The Way I See Things



It was so stormy overnight that this morning I had to retrieve a large garden rubbish bucket, which yesterday was tucked into what's normally a sheltered space between the patio wall and the back wall of the house, from half way along the front path. Which means that it didn't merely blow off the patio and across the yard, but got itself lifted over a five-bar gate as well. Meanwhile, four of our recent plant purchases - as yet unplanted, because R has hurt his back and I'm incurably lazy - had been overturned and were rolling around the patio. My first thought was that placing them inside the rubbish bucket would keep them and it anchored to the ground, but despite their combined weight I still wasn't fully confident they'd be safe against the 40mph gusts, so in the end I consigned them all to the garage. Which, being old and made of pine, isn't a structure in which I'd personally choose to shelter while the weather's doing extreme huffing and puffing, but if the garage takes to the air the fate of a few plants will be the least of our worries.
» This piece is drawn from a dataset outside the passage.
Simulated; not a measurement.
{"material": "amorphous SiO₂/largely crystalline HfO₂ with an oxide layer of 50% Be and 50% Mg", "family": "dipole layers between amorphous silica and largely crystalline hafnia", "design": {"dopant": "Mg", "codopant": "Be", "share": 50}, "added_cations_1e14_per_cm2": {"Be": 3.63, "Mg": 3.63}, "method": "Learned potentials made this structure. NEP89 quenched the two films, and PET-MAD relaxed them, and then, with every mass set to 25 u, melted the middle of the stack at 5000 K, held it at 3200 K for 4.5 ps, cooled it to 1400 K in 9 ps and then to 100 K, and relaxed it. r²SCAN at 500 eV (PAW, Γ point, dipole correction) then relaxed it for up to 12 steps, towards 0.12 eV/Å. Atoms tagged 0 stayed where the potentials put them, and those tagged 2 moved as one body. The undoped stacks' and crystalline oxides' values were calculated beforehand in the DFT code, with the same PAW files. A threshold shift is the vacuum step of a blank, which is the same stack with a layer of HfO₂, less this stack's.", "check_against_measurements": "This method missed its check: for six elements, differences between mean shifts were 0.32 V off, where 0.25 was allowed and predicting no change gives 0.44. That supports a large change's direction, and not its size. The other quantities are unchecked. No measured shift was compared for Be.", "limits": "There is no silicon channel, gate metal or fixed charge, and the layer was put at the interface by hand. The potentials have no explicit long-range electrostatics. PET-MAD's energies favour large dipoles more than r²SCAN's do, so it probably exaggerates differences between layers. The slab's free faces can set its gap. The melt's height is fixed by an assumed volume for each oxide, which the added thickness mostly repeats.", "note": "This is one small glass. Its step scatters from glass to glass by 0.6 to 1.2 V, depending on the layer, so only the mean of many is a prediction. A state's shares are as the DFT code divides it among the atoms, and another division would give other shares.", "zero_of_the_shifts": "The blank only adds HfO₂ to HfO₂, which should shift nothing, yet its vacuum step lies 0.26 ± 0.05 V from that of the stack with no layer, for an unknown cause. So the zero of these shifts is unsure by about that much, and those from the blank were mostly more negative than the measured ones. This layer's mean shift is negative from the blank and positive from the stack with no layer, so the calculation doesn't show which way it moves a threshold.", "threshold_shift_of_all_cells_V": {"mean": -0.134, "standard_error": 0.073, "cells": 125, "mean_from_the_stack_with_no_layer": 0.137}, "r2SCAN": {"vacuum_step_hafnia_less_silica_eV": -0.873, "slab_gap_eV": 4.363, "highest_filled_state_shares": {"Si": 0.03, "O": 0.93, "Hf": 0.01, "Be": 0.02, "Mg": 0.0}, "lowest_empty_state_shares": {"Si": 0.0, "O": 0.4, "Hf": 0.6, "Be": 0.0, "Mg": 0.0}, "threshold_shift_V": -0.653, "largest_force_left_eV_per_angstrom": 0.039, "dopants": {"Be": {"effective_coordination_number": 2.9, "oxygen_bond_angstrom": 1.547, "share_of_its_oxygens_on_Si": 0.92, "share_of_its_oxygens_on_Hf": 0.25}, "Mg": {"effective_coordination_number": 3.99, "oxygen_bond_angstrom": 2.011, "share_of_its_oxygens_on_Si": 0.53, "share_of_its_oxygens_on_Hf": 0.53}}, "Si_O_Si_bridges": 39, "oxygens_on_one_Si": 18, "O_O_bonds": 0}, "structure_from_the_learned_potentials": {"cell_angstrom": [10.5, 10.5, 28.0], "elements": "Si Si O O Si O Si O Si Si O O O O O O Si O O Si O O Si O O O O O Si O O O O Si O O Si Si O O Si O Si Si O O Si Si O O O O O O Si O O O O O O O Si O O Si O Si Si O O Si O O O Hf Hf O Hf Hf O Hf Hf O O O O O O Hf O O O O O O O O O Hf Hf O O O Hf Hf O O O Hf O O O O Hf O Hf O O Hf Hf O Hf Hf Hf Hf O O O O O Hf O Hf O O O O O Hf O O O Hf Be O O O O Mg Be O Mg O O Be Be Mg Mg O", "tags": "1010111100011110001000011011000000011001111000111010100111000110000100011122122211121221221112212221211211121222212111221211212111222211212111221111111111111111", "positions_angstrom": [[7.962, 5.316, 14.24], [3.743, 7.962, 6.342], [0.52, 6.665, 13.07], [6.683, 7.696, 8.237], [9.559, 7.071, 12.494], [1.277, 7.879, 9.643], [2.573, 9.882, 13.842], [2.73, 5.648, 9.404], [7.82, 4.75, 7.395], [2.595, 2.684, 7.672], [5.491, 1.182, 6.508], [0.132, 4.17, 13.781], [4.402, 3.15, 12.789], [2.752, 0.74, 17.539], [3.364, 0.599, 14.656], [7.615, 5.301, 8.914], [2.109, 6.927, 8.652], [10.08, 1.79, 8.508], [6.453, 6.808, 10.625], [6.416, 6.373, 9.122], [4.412, 10.348, 8.471], [3.906, 3.559, 7.991], [4.159, 0.345, 6.934], [1.264, 10.27, 12.93], [4.304, 7.273, 14.668], [9.396, 4.462, 7.232], [5.452, 1.984, 15.64], [4.548, 1.134, 10.857], [6.806, 7.455, 6.625], [1.114, 6.364, 7.52], [6.284, 1.548, 9.005], [2.072, 2.208, 9.108], [2.573, 7.153, 5.49], [4.028, 4.717, 9.112], [5.128, 5.672, 8.459], [8.605, 5.71, 12.689], [10.222, 8.292, 9.783], [6.64, 1.864, 7.44], [7.368, 5.939, 6.37], [10.412, 3.834, 10.09], [0.116, 0.212, 11.877], [2.313, 4.796, 12.578], [1.252, 5.31, 13.697], [9.496, 8.738, 6.697], [3.752, 9.564, 6.042], [1.523, 3.654, 6.998], [4.909, 0.56, 15.169], [0.526, 2.412, 9.697], [4.233, 4.035, 10.592], [0.493, 5.216, 5.302], [6.42, 5.79, 14.156], [6.892, 3.44, 7.162], [8.585, 6.142, 15.467], [9.544, 8.254, 8.259], [1.056, 6.641, 5.928], [9.551, 7.093, 10.783], [10.15, 9.592, 10.743], [8.074, 3.724, 14.605], [3.296, 7.754, 7.907], [2.926, 1.389, 6.781], [8.011, 1.134, 7.042], [0.595, 1.486, 11.027], [3.852, 4.529, 12.211], [10.473, 7.84, 5.745], [5.292, 7.533, 6.01], [9.605, 1.288, 7.014], [10.063, 10.273, 6.632], [5.358, 0.339, 9.738], [0.107, 3.94, 6.294], [7.954, 8.522, 6.155], [10.096, 2.412, 5.906], [5.299, 6.796, 13.542], [0.686, 5.824, 18.97], [0.685, 9.041, 19.084], [1.908, 3.986, 20.881], [8.627, 0.485, 22.263], [7.219, 2.448, 16.365], [4.626, 7.491, 20.687], [3.38, 0.488, 22.272], [6.041, 2.237, 21.162], [3.296, 9.131, 18.73], [9.752, 2.387, 14.152], [1.414, 2.192, 17.091], [9.878, 3.99, 20.676], [7.378, 0.726, 17.589], [9.877, 0.488, 20.68], [4.676, 2.241, 22.639], [5.789, 9.278, 19.05], [4.626, 0.491, 20.684], [0.794, 5.738, 21.162], [0.766, 1.971, 15.257], [8.387, 1.337, 15.16], [8.624, 2.698, 17.962], [9.875, 7.489, 20.677], [1.907, 7.49, 20.882], [8.134, 9.045, 15.667], [9.925, 2.24, 22.637], [7.485, 9.238, 22.686], [7.484, 5.733, 22.691], [1.756, 9.272, 17.357], [6.041, 9.238, 21.164], [5.976, 7.472, 17.146], [5.313, 2.186, 18.965], [2.234, 2.238, 22.698], [9.788, 7.552, 18.595], [9.28, 0.693, 18.52], [3.413, 5.684, 18.651], [2.235, 9.238, 22.697], [0.449, 2.284, 18.996], [3.379, 7.488, 22.274], [7.156, 0.487, 20.871], [4.626, 3.995, 20.687], [1.906, 0.488, 20.884], [2.973, 3.647, 17.324], [0.794, 2.237, 21.166], [5.84, 5.753, 19.101], [6.955, 9.256, 17.162], [8.64, 5.862, 18.324], [9.926, 9.234, 22.637], [8.63, 7.484, 22.263], [9.748, 4.198, 18.597], [7.483, 2.235, 22.685], [4.483, 0.322, 18.541], [4.492, 7.427, 18.522], [0.793, 9.237, 21.165], [1.958, 5.509, 17.242], [7.157, 3.988, 20.872], [5.964, 8.102, 12.74], [6.237, 4.147, 17.061], [2.098, 8.901, 15.096], [7.153, 7.486, 20.879], [3.379, 3.987, 22.273], [9.925, 5.735, 22.634], [8.629, 3.985, 22.261], [0.433, 4.12, 17.005], [0.188, 0.326, 17.231], [4.676, 5.738, 22.648], [8.558, 9.155, 18.511], [2.233, 5.738, 22.693], [4.766, 4.091, 18.464], [2.907, 7.417, 16.962], [0.252, 7.76, 16.862], [4.678, 9.24, 22.643], [6.039, 5.735, 21.17], [6.156, 8.226, 11.153], [4.586, 5.924, 12.383], [1.94, 5.848, 15.107], [9.398, 0.772, 12.824], [3.66, 9.273, 12.861], [7.107, 5.892, 17.09], [2.935, 7.457, 15.315], [6.074, 9.576, 10.445], [9.57, 7.828, 15.259], [9.093, 8.358, 13.285], [5.897, 10.358, 14.059], [5.128, 9.374, 13.122], [4.502, 2.446, 11.454], [8.033, 10.128, 14.034], [9.091, 5.098, 10.475], [5.083, 10.168, 16.592]]}, "structure_after_r2SCAN": {"cell_angstrom": [10.5, 10.5, 28.0], "elements": "Si Si O O Si O Si O Si Si O O O O O O Si O O Si O O Si O O O O O Si O O O O Si O O Si Si O O Si O Si Si O O Si Si O O O O O O Si O O O O O O O Si O O Si O Si Si O O Si O O O Hf Hf O Hf Hf O Hf Hf O O O O O O Hf O O O O O O O O O Hf Hf O O O Hf Hf O O O Hf O O O O Hf O Hf O O Hf Hf O Hf Hf Hf Hf O O O O O Hf O Hf O O O O O Hf O O O Hf Be O O O O Mg Be O Mg O O Be Be Mg Mg O", "tags": "1010111100011110001000011011000000011001111000111010100111000110000100011122122211121221221112212221211211121222212111221211212111222211212111221111111111111111", "positions_angstrom": [[7.781, 5.336, 13.998], [3.743, 7.962, 6.342], [0.338, 6.706, 12.916], [6.683, 7.696, 8.237], [9.389, 7.084, 12.308], [1.284, 7.887, 9.642], [2.361, 9.838, 13.61], [2.732, 5.647, 9.397], [7.82, 4.75, 7.395], [2.595, 2.684, 7.672], [5.491, 1.182, 6.508], [-0.083, 4.198, 13.518], [4.203, 3.186, 12.779], [2.53, 0.729, 17.204], [3.116, 0.596, 14.374], [7.615, 5.301, 8.914], [2.109, 6.927, 8.652], [10.08, 1.79, 8.508], [6.458, 6.818, 10.616], [6.416, 6.373, 9.122], [4.412, 10.348, 8.471], [3.906, 3.559, 7.991], [4.159, 0.345, 6.934], [0.987, 10.189, 12.815], [4.093, 7.243, 14.481], [9.396, 4.462, 7.232], [5.182, 1.989, 15.397], [4.543, 1.153, 10.86], [6.806, 7.455, 6.625], [1.114, 6.364, 7.52], [6.284, 1.548, 9.005], [2.072, 2.208, 9.108], [2.573, 7.153, 5.49], [4.028, 4.717, 9.112], [5.128, 5.672, 8.459], [8.444, 5.712, 12.457], [10.222, 8.286, 9.73], [6.64, 1.864, 7.44], [7.368, 5.939, 6.37], [10.426, 3.861, 10.038], [-0.058, 0.226, 11.726], [2.126, 4.82, 12.358], [1.052, 5.317, 13.472], [9.496, 8.738, 6.697], [3.752, 9.564, 6.042], [1.523, 3.654, 6.998], [4.663, 0.581, 14.872], [0.529, 2.434, 9.677], [4.193, 3.983, 10.558], [0.493, 5.216, 5.302], [6.238, 5.793, 13.923], [6.892, 3.44, 7.162], [8.417, 6.187, 15.188], [9.544, 8.254, 8.259], [1.056, 6.641, 5.928], [9.502, 7.078, 10.632], [10.045, 9.635, 10.57], [7.869, 3.746, 14.34], [3.296, 7.754, 7.907], [2.926, 1.389, 6.781], [8.011, 1.134, 7.042], [0.569, 1.513, 11.005], [3.687, 4.542, 12.12], [10.473, 7.84, 5.745], [5.292, 7.533, 6.01], [9.605, 1.288, 7.014], [10.063, 10.273, 6.632], [5.344, 0.36, 9.736], [0.107, 3.94, 6.294], [7.954, 8.522, 6.155], [10.096, 2.412, 5.906], [5.107, 6.815, 13.366], [0.453, 5.807, 18.636], [0.433, 9.042, 18.749], [1.66, 3.973, 20.53], [8.38, 0.472, 21.912], [6.971, 2.444, 16.074], [4.379, 7.478, 20.337], [3.133, 0.474, 21.922], [5.794, 2.224, 20.812], [3.069, 9.136, 18.416], [9.522, 2.405, 13.868], [1.189, 2.172, 16.762], [9.631, 3.976, 20.326], [7.127, 0.711, 17.271], [9.63, 0.475, 20.33], [4.429, 2.227, 22.288], [5.551, 9.266, 18.706], [4.379, 0.478, 20.334], [0.547, 5.724, 20.812], [0.543, 1.958, 14.928], [8.151, 1.357, 14.856], [8.402, 2.678, 17.625], [9.628, 7.475, 20.327], [1.66, 7.476, 20.532], [7.871, 9.084, 15.323], [9.678, 2.227, 22.286], [7.238, 9.225, 22.336], [7.237, 5.72, 22.341], [1.535, 9.265, 17.055], [5.794, 9.224, 20.814], [5.746, 7.464, 16.82], [5.102, 2.175, 18.625], [1.987, 2.224, 22.348], [9.552, 7.537, 18.255], [9.049, 0.662, 18.175], [3.194, 5.654, 18.36], [1.988, 9.225, 22.347], [0.217, 2.264, 18.653], [3.132, 7.474, 21.924], [6.909, 0.474, 20.52], [4.379, 3.982, 20.336], [1.659, 0.474, 20.534], [2.751, 3.613, 17.018], [0.546, 2.224, 20.816], [5.617, 5.743, 18.747], [6.707, 9.246, 16.826], [8.419, 5.841, 18.001], [9.678, 9.22, 22.286], [8.383, 7.471, 21.913], [9.515, 4.178, 18.253], [7.236, 2.222, 22.335], [4.258, 0.318, 18.2], [4.258, 7.417, 18.194], [0.546, 9.223, 20.815], [1.743, 5.47, 16.97], [6.91, 3.974, 20.522], [5.773, 8.138, 12.622], [6.008, 4.148, 16.731], [1.917, 8.853, 14.854], [6.906, 7.472, 20.528], [3.132, 3.974, 21.923], [9.678, 5.722, 22.283], [8.382, 3.972, 21.911], [0.217, 4.095, 16.676], [-0.047, 0.317, 16.883], [4.429, 5.725, 22.298], [8.321, 9.127, 18.147], [1.986, 5.725, 22.343], [4.536, 4.068, 18.124], [2.664, 7.386, 16.712], [0.021, 7.776, 16.54], [4.431, 9.227, 22.293], [5.792, 5.722, 20.82], [6.142, 8.234, 11.097], [4.399, 5.96, 12.186], [1.766, 5.826, 14.864], [9.152, 0.808, 12.537], [3.425, 9.26, 12.584], [6.855, 5.885, 16.828], [2.708, 7.408, 15.08], [6.071, 9.603, 10.438], [9.34, 7.904, 14.971], [8.876, 8.396, 13.003], [5.641, 10.46, 13.715], [4.897, 9.431, 12.814], [4.396, 2.46, 11.462], [7.763, 10.185, 13.718], [9.067, 5.079, 10.428], [4.844, 10.133, 16.245]]}, "run_times": ["melt and quench of 2 cells with the learned potential PET-MAD, 64 runs (160 atoms): 2,148 to 7,943 s each on 4 vCPUs (AMD EPYC, Intel Xeon).", "r²SCAN relaxation, 126 runs (160 atoms): 101 to 791 s each on 16 vCPUs (AMD EPYC, Intel Xeon).", "HSE06 single point, 4 runs (160 atoms): 426 to 880 s each on 16 vCPUs (AMD EPYC, Intel Xeon)."]}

Despite the howling gale it was surprisingly warm, so I toured the garden in search of invertebrates, but rapidly realised that the only thing flying was a large quantity of petals, which were being torn from our cherry plum trees. I thought I'd better photograph some of the blossom while it was still in situ, and though it took me a while to find a spray that was neither wind- nor frost-damaged, I'm quite pleased with this image.

After lunch R went to Stratford to give blood, and I tagged along for the ride. Walking through the rec' on the south side of the river, I came upon the scene in my second photo: a mature willow tree destroyed by the storm, and a second one broken by the first. I'm always sad to see a tree in this state, but today my overwhelming feeling was gratitude that I hadn't been underneath that huge branch when it came crashing down to earth. This section of the river walk is lined with trees, and it's fair to say that I was a little nervous until I reached Lucy's Mill Bridge and crossed back over to the town, where I felt safer because of the density of buildings.